Scottrade, the fifth-largest US online discount broker,
says it will roll out more retail branches and look to launch more
retail banking products – including mortgages and credit cards – in
2008 and beyond, despite the depressed US banking environment and
problems at core rival E*Trade. Charles Davis reports.

Against the backdrop of failed online brokerage models in the US
and a depressed banking industry, a St Louis- based player is
combining a fast-growing bricks-and-mortar network with a booming
online channel, and will soon add online consumer banking to the
mix.

Scottrade says that it anticipates receiving the necessary
regulatory approvals to launch an online thrift (savings and loan
operation) during the first quarter of 2008, which the discount
brokerage views as a launching pad for offering banking products
throughout its brokerage branch network and its online
business.

Some of Scottrade’s competitors have spent a great deal of time and
money over the past few years developing banking products and
services, so it may very well be a matter of keeping pace with
competition.
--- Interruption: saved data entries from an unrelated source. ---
First-principles data

Ca2ScZrO6 (space group P21/c, monoclinic) | r2SCAN | dNN(Zr–O): 2.08 angstrom | dNN(Sc–O): 2.10 angstrom | dNN(Ca–O): 2.32 angstrom
YSF (space group P63/mmc) | r2SCAN | average QTAIM atomic volume of Y: 13.7 Å^3 | average QTAIM atomic volume of S: 32.3 Å^3 | average QTAIM atomic volume of F: 13.3 Å^3
KCdZnCl5 (space group C2/c, monoclinic) | r2SCAN+rVV10 shifted to the HSE06 gap | refractive index n (λ → ∞): 1.73 | ε_inf: 2.98 | refractive index at a wavelength of 589 nm: 1.75 | long-wavelength birefringence: 0.026 | birefringence value (Δn) at λ = 589 nm: 0.029 | constringence: 38
CuCoIrO6 (space group P31c, trigonal) | r2SCAN+U | electron band mass: 3.80 mₑ
BaAgCuSe2 (space group Cmme) | r2SCAN+rVV10 (remark: elastically unstable) | stiffness coefficient c11: 70.0 GPa | stiffness coefficient c12: 30.4 GPa | stiffness coefficient c13: 35.7 GPa | stiffness coefficient c22: 108 GPa | stiffness coefficient c23: 52.4 GPa | stiffness coefficient c33: 75.7 GPa
Ba2ScNbS6 (space group R-3m, rhombohedral) | r2SCAN | me* (DOS): 0.26 mₑ | effective DOS Nc (T = 300 K): 3.4e+18 cm^-3 | energy separation between the two lowest conduction bands: 0.52 eV | hole effective mass: 0.78 mₑ | valence band DOS mass: 0.79 mₑ | effective density of states for holes at T = 300 K: 1.8e+19 cm^-3
Sn4Se3S (space group Pmn21) | r2SCAN+rVV10 shifted to the HSE06 gap | refractive index n (λ → ∞): 4.93 | ε_inf: 24.3 | refractive index at a wavelength of 589 nm: 5.11 | long-wavelength birefringence: 0.687 | birefringence value (Δn) at λ = 589 nm: 0.807 | E_onset (direct absorption, α = 1/μm): 0.65 eV
CaIrGeSi2 (space group I4mm, tetragonal) | r2SCAN | Re εr at 633 nm wavelength: -7.1 | imaginary part of the dielectric constant at a wavelength of 633 nm: 17
Cm4NiRh3 (space group Pmm2, orthorhombic) | r2SCAN | ρλ figure of merit along the worst transport axis: 28.1 ×10⁻¹⁶ Ω m²
NaAg2CeCl8 (space group P2/m) | r2SCAN+rVV10 | Cl 3p-band center vs. VBM (occupied states): -2.51 eV
MnPd14Ge (space group Amm2, orthorhombic) | r2SCAN | average QTAIM atomic volume of Mn: 10.4 Å^3 | average QTAIM atomic volume of Pd: 15.3 Å^3 | average QTAIM atomic volume of Ge: 13.4 Å^3
PbU2S5 (space group P21/c, monoclinic) | r2SCAN shifted to the HSE06 gap | calculated absorption onset relative to the band gap: 0.01 eV | E_onset (direct absorption, α = 10/μm): 1.89 eV | direct optical absorption coefficient α at λ = 589 nm: 16 per μm | ideal solar conversion efficiency of a 0.5 micron thick PV cell without phonon-assisted absorption: 25.1 %
erbium iron borate (space group R32, rhombohedral) | r2SCAN+U | Er 5d PDOS per atom integrated over occupied states: 1.1 | Er 5d-band center vs. VBM (occupied states): -3.51 eV | Fe 3d PDOS per atom integrated over occupied states: 5.6 | Fe 3d-band center vs. VBM (occupied states): -5.82 eV | B 2p PDOS per atom integrated over occupied states: 1.0 | B 2p-band center vs. VBM (occupied states): -4.84 eV
La3Cu4P4O2 (space group I4/mmm) | r2SCAN | La 5d partial density of states at the Fermi level per eV per La atom: 0.13 | La 4f partial density of states at the Fermi level per eV per La atom: 0.074 | Cu 3d partial density of states at the Fermi level per eV per Cu atom: 0.19 | P 3p partial density of states at the Fermi level per eV per P atom: 0.44 | O 2p partial density of states at the Fermi level per eV per O atom: 0.035
RhPdSn (space group P63/mmc) | r2SCAN | absorption cross section per unit volume of a small sphere in water from 400 to 700 nm: 21 μm²/μm³ | absorption cross section per unit volume of a small sphere in water from 700 to 1350 nm: 6.8 μm²/μm³
Ac2MgCrO6 (space group P21/c, monoclinic) | r2SCAN+U | magnetisation μ0M: 0.19 T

formula & space group & case & theory & DFT-LDA atomic volume [A^3/atom] & LDA formation energy [eV per atom] & maximum local magnetic moment (LDA) [μ_B] \\
\hline
Cl3 Cr1 K4 Se2 & R$\bar{3}$m & compare: mixture & LDA & 24.68 & -1.546 & 2.89 \\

Computed values

With PBEsol, we obtain for a neutral Ga_{In} center (site 3 of 4) in monoclinic Ga2In4P3As3 in Cm (36-atom supercell, elemental reference states) a formation enthalpy of -0.32 eV. Calculations on a neutral Vac_{Te} center (next to 3 Mo) in hexagonal MoWTe4 in P-6m2 (24-atom supercell, elemental reference states) with rev-vdW-DF2 yield a formation enthalpy of 2.89 eV. With PBEsol, we obtain for a neutral O_{i} center in quartz-type germanium oxide (27-atom cell, Ge-rich growth conditions) a formation enthalpy of 4.20 eV. Calculations on a neutral Si-on-Ti antisite in TiSi in Cmmm (32-atom cell, Ti-rich) with PBEsol yield a formation enthalpy of 2.45 eV. With PBE+D2, we obtain for a neutral C_{Si} center (site 2 of 4) in trigonal TiSiC2 in P3m1 (48-atom supercell, elemental reference states) (remark: doubtful: it includes the strain energy of another functional's geometry) a formation enthalpy of 4.41 eV. Calculations on a neutral Vac_{S} center (site 2 of 4) in monoclinic Cu3AgAs4S4 in Pm (24-atom supercell, elemental reference states) with BLYP (remark: doubtful: it includes the strain energy of another functional's geometry) yield a formation enthalpy of 1.50 eV. With MACE-MPA-0 (machine-learned potential), we obtain for a neutral Vac_{Si} center in low cristobalite (silicon(IV) oxide) (24-atom cell, O-rich growth conditions) a formation enthalpy of 7.04 eV. With rev-vdW-DF2, we obtain for a neutral O_{i} center in rhombohedral Sc4AlN5 in R-3m (40-atom supercell, elemental reference states) (remark: doubtful: it includes the strain energy of another functional's geometry) a formation enthalpy of 0.60 eV. With PBE, we obtain for a neutral O interstitial in Ga2O3 in P-1 (30-atom cell, Ga-rich) a formation enthalpy of 5.29 eV. Calculations on a neutral O vacancy (next to 3 Mg and 3 Zn) in MgZnO2 in C2/m (32-atom cell, from the pure elements) with MACE-MPA-0 (machine-learned potential) yield a formation enthalpy of 5.52 eV. With PET-OMAD-S+D3(BJ) (machine-learned potential), we obtain for a neutral Vac_{Ti} center in tetragonal lead titanium oxide in P4mm (30-atom supercell, elemental reference states) a formation enthalpy of 12.03 eV. With PBEsol, we obtain for a neutral Al_{i} center in monoclinic Al4GaAs5 in Cm (30-atom supercell, elemental reference states) (remark: doubtful: it includes the strain energy of another functional's geometry) a formation enthalpy of 3.00 eV. With r²SCAN, we obtain for a neutral Al_{In} center in tetragonal InAlZnSe4 in I-4 (35-atom supercell, elemental reference states) a formation enthalpy of -0.77 eV. Calculations on a neutral W_{Mo} center (site 2 of 3) in trigonal Mo3WS4Te4 in P3m1 (36-atom supercell, elemental reference states) with PET-OMAD-S (machine-learned potential) (remark: doubtful: it includes the strain energy of another functional's geometry) yield a formation enthalpy of 0.20 eV. Calculations on a neutral Vac_{As} center in wurtzite boron monoarsenide in P63mc (36-atom cell, B-rich growth conditions) with LDA (remark: doubtful: it includes the strain energy of another functional's geometry) yield a formation enthalpy of 5.80 eV. With PET-OMat-S (machine-learned potential), we obtain for a neutral Vac_{Ir} center in orthorhombic NiIrSi2 in Pmm2 (32-atom supercell, elemental reference states) a formation enthalpy of 2.11 eV.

Simulation summary

| formula | space group | case | measured | functional | remark | result |
|---|---|---|---|---|---|---|
| nickel disilicide | Fm-3m | - | - | PBE | - | density of states within about 0.2 eV of the Fermi level 0.295 states/eV per atom; mean Fermi velocity 6.661 10⁵ m/s |
| WC-type hafnium monosulfide | - | - | - | PBEsol | doubtful | density of states within about 0.2 eV of the Fermi level 0.070 states/eV per atom |
| AuMn | Pm-3m | - | AuMn (phase not stated): ordered moment = 4.6 μB (for Mn, neutron diffraction) | MS2 | not the ground state | density of states within about 0.2 eV of the Fermi level 0.452 states/eV per atom; mean Fermi velocity 8.372 10⁵ m/s; spin polarisation near the Fermi level -33.51 %; largest spin moment on one atom 3.968 μB |
| Mn6PtAl2 | P-62m | pressurized to 10 GPa | - | SCAN | doubtful | density of states within about 0.2 eV of the Fermi level 1.008 states/eV per atom |
| alpha-scandium | - | - | - | PBE | - | density of states within about 0.2 eV of the Fermi level 2.002 states/eV per atom; mean Fermi velocity 2.321 10⁵ m/s |
| Na2Mg2GeSe | Pmm2 | - | - | r2SCAN | - | density of states within about 0.2 eV of the Fermi level 0.205 states/eV per atom |
| WC-type molybdenum monophosphide | - | biaxially strained by -0.75% in the (0001) plane | - | LDA | - | density of states within about 0.2 eV of the Fermi level 0.361 states/eV per atom; mean Fermi velocity 6.632 10⁵ m/s; energy relative to the unstrained cell 2.117 meV/atom; mean in-plane stress, positive in tension -3.110 GPa |
| CaZn5 | P6/mmm | - | - | PBE | - | density of states within about 0.2 eV of the Fermi level 0.358 states/eV per atom |
| TiPtNi2Si4 | Pm | - | - | PBEsol | - | density of states within about 0.2 eV of the Fermi level 0.478 states/eV per atom |
| ScTiGa2 | Pmm2 | - | - | PBEsol | - | density of states within about 0.2 eV of the Fermi level 1.110 states/eV per atom; mean Fermi velocity 2.369 10⁵ m/s |
| Li2MnCoAs2 | P-4m2 | ε_biax = +2.4% in the (001) plane, all other strains zero | - | PBE | doubtful | density of states within about 0.2 eV of the Fermi level 0.550 states/eV per atom; spin polarisation near the Fermi level 9.16 %; largest spin moment on one atom 2.589 μB; energy relative to the unstrained cell 7.060 meV/atom; mean in-plane stress, positive in tension 3.063 GPa |
| ZrNbZn2 | Amm2 | - | - | PBEsol | - | density of states within about 0.2 eV of the Fermi level 1.109 states/eV per atom; mean Fermi velocity 2.883 10⁵ m/s |
| MnFePBr | - | sheet | - | rSCAN | - | density of states within about 0.2 eV of the Fermi level 0.657 states/eV per atom; spin polarisation near the Fermi level 27.16 %; largest spin moment on one atom 2.782 μB |
| KScIrO4 | I4mm | - | - | PBE | - | density of states within about 0.2 eV of the Fermi level 0.645 states/eV per atom |
| Zr2VWSe8 | - | 2D form | - | PBEsol | not the ground state | density of states within about 0.2 eV of the Fermi level 0.574 states/eV per atom; spin polarisation near the Fermi level 34.48 % |
| bismuth monotelluride | Fm-3m | ε_biax = +1.5% in the (110) plane, all other strains zero | - | PW91 | - | density of states within about 0.2 eV of the Fermi level 0.862 states/eV per atom |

Simulation summary

compound  symmetry  case  theory  remark  result  expt.
rhombohedral ZnMo₃Ta₃Ge  R3  under uniaxial strain of +1.6% in the [0001] direction  DFT (PBE)  -  volume per atom 16.3 Å3/atom  -
tetragonal CoBa₂Si₂O₇  P4̄2₁m  -  DFT (PBEsol)  -  net magnetic moment μ 0.25 μ_B/atom  -
orthorhombic Ru₃MoTa₂Si₃  Amm2  -  DFT (PBEsol)  -  volume per atom 14.2 Å3/atom  -
monoclinic InGa₂BP₄  Pm  -  DFT (PBEsol)  -  mean distance between the P site and its first-shell neighbors 2.269 Å  -
rhombohedral Mg₃PbS₄  R3m  -  r2SCAN meta-GGA  doubtful  hole effective mass (harmonic mean over directions) 2.359 m_e  -
cubic SrSnO3  Pm-3m  at 10 GPa  DFT (PBEsol)  -  electron effective mass m* 0.23 m_e  -
monoclinic Ge₂SiN₄  Cc  at a pressure of 16 GPa  DFT (PBEsol)  -  cell length a 6.577 Å; b-axis lattice constant 9.250 Å; lattice parameter c 5.660 Å; crystal density 5.428 g/cc; nearest-neighbor distance averaged over all atoms 1.752 Å; shortest Ge–neighbor distance in the first coordination shell 1.792 Å  -
cubic WHf₃C₄  Pm3̄m  -  DFT-LDA  -  DOS within ~0.2 eV of EF 0.298 states/eV per atom  -
tetragonal CoMnTaSc  P4mm  -  DFT (PBEsol)  -  average Fermi velocity 2.545 10⁵ m/s; maximum spin magnetic moment on a single atom 0.036 Bohr magnetons  -
In2SeS  -  sheet, +3% biaxial strain in its plane  DFT (PBE)  -  electron effective mass m* 0.20 m_e  -
orthorhombic GaBNP  Amm2  -  rVV10  doubtful  DOS within ~0.4 eV of EF 0.094 states/eV per atom  -
Cs4BiTaCl12  P-3m1  -  PET-MAD-S 1.6+D3(BJ) (machine-learned potential)  -  bulk modulus B 12 GPa  -
orthorhombic Zr₃HfSi₄  Pmmn  in the unit cell of HfTi₃Si₄  DFT (PBEsol)  -  DOS within ~0.4 eV of EF 0.433 states/eV per atom  -
LaTe₂I₂  -  freestanding sheet  HSE06@PBE  -  calculated VBM–CBM gap 1.76 eV  -
hexagonal CuAl  P6̄m2  biaxially strained by +1.6% in the (0001) plane  EAM (force field)  doubtful: it relaxed to a cell whose proportions differ from the given one's by over 8%; without LO-TO splitting  ω_max(Γ) 291 1/cm  -
cubic Ta₃SiC₄  P4̄3m  -  rev-vdW-DF2  -  DOS within ~0.2 eV of EF 0.552 states/eV per atom  -
AuCu3-type In₃Sc  Pm3̄m  -  optB86b-vdW  -  bulk modulus B 61 GPa  -
tetragonal Cu₂CeGe₂  I4/mmm  -  DFT-LDA  -  volume per atom 16.5 Å3/atom  -
orthorhombic silicon(IV) selenide  -  (100) plane strained biaxially by +3%, remaining dimensions unchanged  GLLB-SC  -  hole effective mass (harmonic mean over directions) 1.460 m_e  -
PbCl₂ (plumbous chloride)  -  freestanding sheet  DFT-LDA  -  mean 2D Young's modulus 14.67 N/m  -
tetragonal HfTiO₄ (hafnium titanate)  P4̄m2  -  r2SCAN meta-GGA  doubtful: it includes the strain energy of another functional's geometry  heat of formation -3.50 eV per atom  HfTiO4 (orthorhombic alpha-PbO2 type, disordered, Pbcn): formation enthalpy -2034 kJ/mol (powder, 298 K, oxide-melt solution calorimetry with tabulated oxide enthalpies)
HfVO4  P21  +3% biaxial strain in the (010) plane  DFT (PBEsol)  -  DOS within ~0.4 eV of EF 0.387 states/eV per atom; spin polarization near the Fermi level 96.93 %; maximum spin magnetic moment on a single atom 0.994 Bohr magnetons  -
rhombohedral Mn₂P₂S₃Se₃  R3  -  r²SCAN+rVV10  -  volume per atom 21.8 Å3/atom  -
rhombohedral ScBN₂  R3m  in the unit cell of InBN₂  HSE06 hybrid DFT  -  calculated minimum vertical band gap 3.874 eV  -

Charles Schwab started a bank subsidiary in 2003, and
in February AG Edwards started a programme that offers Federal
Deposit Insurance Corporation (FDIC) insurance and the opportunity
to earn higher interest on deposits through AG Edwards Trust, a
federal savings bank.

Swept into a thrift

The first step for the online thrift will be a programme allowing
free credit balances from Scottrade Brokerage accounts to be swept
into the thrift, offering the start-up a rich source of deposits
and fostering cross-selling opportunities throughout the
institution.

“The addition of a bank will allow Scottrade to offer FDIC
insurance to eligible customers,” said a Scottrade spokesperson.
“Over time, Scottrade expects to expand its offering to include
most traditional retail banking products, such as savings accounts,
online checking accounts with bill payment, and certificates of
deposit.”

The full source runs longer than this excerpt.